* **EXERCISE DIRECTIONS**
From the data that follows, copy every line with the string "sheet".

═══ INPUT RECORDS

Relaxed structures: HgGaSSe

Biaxial strain was applied to a sheet of HgGaSSe in its plane. Positive strain is tensile. Only the atoms relaxed in the strained cells.

A sheet of HgGaSSe, unstable to distortion according to a learned potential, relaxed in PBE (GPAW):
4
Lattice="3.5748 0 0 -1.7874 3.0959 0 0 0 17.7665" pbc="T T F"
Se 0 2.064 5.969
Hg 0 0 7.95
Ga 0 0 10.486
S 0 2.064 11.614

A sheet of HgGaSSe, unstable to distortion according to a learned potential, relaxed in LDA (VASP):
4
Lattice="3.4492 0 0 -1.7246 2.9871 0 0 0 17.7665" pbc="T T F"
Se 0 1.991 6.027
Hg 0 0 7.977
Ga 0 0 10.449
S 0 1.991 11.566

A sheet of HgGaSSe, -1% biaxial strain in its plane, relaxed in PBE (GPAW):
4
Lattice="3.5392 0 0 -1.7696 3.065 0 0 0 17.7665" pbc="T T F"
Se 0 2.043 5.95
Hg 0 0 7.951
Ga 0 0 10.486
S 0 2.043 11.631

A sheet of HgGaSSe, -1% biaxial strain in its plane, relaxed in LDA (VASP):
4
Lattice="3.415 0 0 -1.7075 2.9575 0 0 0 17.7665" pbc="T T F"
Se 0 1.972 6.007
Hg 0 0 7.979
Ga 0 0 10.45
S 0 1.972 11.583

A sheet of HgGaSSe, +1% biaxial strain in its plane, relaxed in PBE (GPAW):
4
Lattice="3.6106 0 0 -1.8053 3.1269 0 0 0 17.7665" pbc="T T F"
Se 0 2.085 5.988
Hg 0 0 7.948
Ga 0 0 10.485
S 0 2.085 11.597

A sheet of HgGaSSe, +1% biaxial strain in its plane, relaxed in LDA (VASP):
4
Lattice="3.484 0 0 -1.742 3.0172 0 0 0 17.7665" pbc="T T F"
Se 0 2.011 6.048
Hg 0 0 7.975
Ga 0 0 10.448
S 0 2.011 11.548

A sheet of HgGaSSe, +2% biaxial strain in its plane, relaxed in PBE (GPAW):
4
Lattice="3.6464 0 0 -1.8232 3.1579 0 0 0 17.7665" pbc="T T F"
Se 0 2.105 6.009
Hg 0 0 7.946
Ga 0 0 10.484
S 0 2.105 11.579

A sheet of HgGaSSe, +2% biaxial strain in its plane, relaxed in LDA (VASP):
4
Lattice="3.5185 0 0 -1.7592 3.0471 0 0 0 17.7665" pbc="T T F"
Se 0 2.031 6.068
Hg 0 0 7.973
Ga 0 0 10.447
S 0 2.031 11.532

══════

* **YOUR SOLUTION**
Biaxial strain was applied to a sheet of HgGaSSe in its plane. Positive strain is tensile. Only the atoms relaxed in the strained cells.
A sheet of HgGaSSe, unstable to distortion according to a learned potential, relaxed in PBE (GPAW):
A sheet of HgGaSSe, unstable to distortion according to a learned potential, relaxed in LDA (VASP):
A sheet of HgGaSSe, -1% biaxial strain in its plane, relaxed in PBE (GPAW):
A sheet of HgGaSSe, -1% biaxial strain in its plane, relaxed in LDA (VASP):
A sheet of HgGaSSe, +1% biaxial strain in its plane, relaxed in PBE (GPAW):
A sheet of HgGaSSe, +1% biaxial strain in its plane, relaxed in LDA (VASP):
A sheet of HgGaSSe, +2% biaxial strain in its plane, relaxed in PBE (GPAW):
A sheet of HgGaSSe, +2% biaxial strain in its plane, relaxed in LDA (VASP):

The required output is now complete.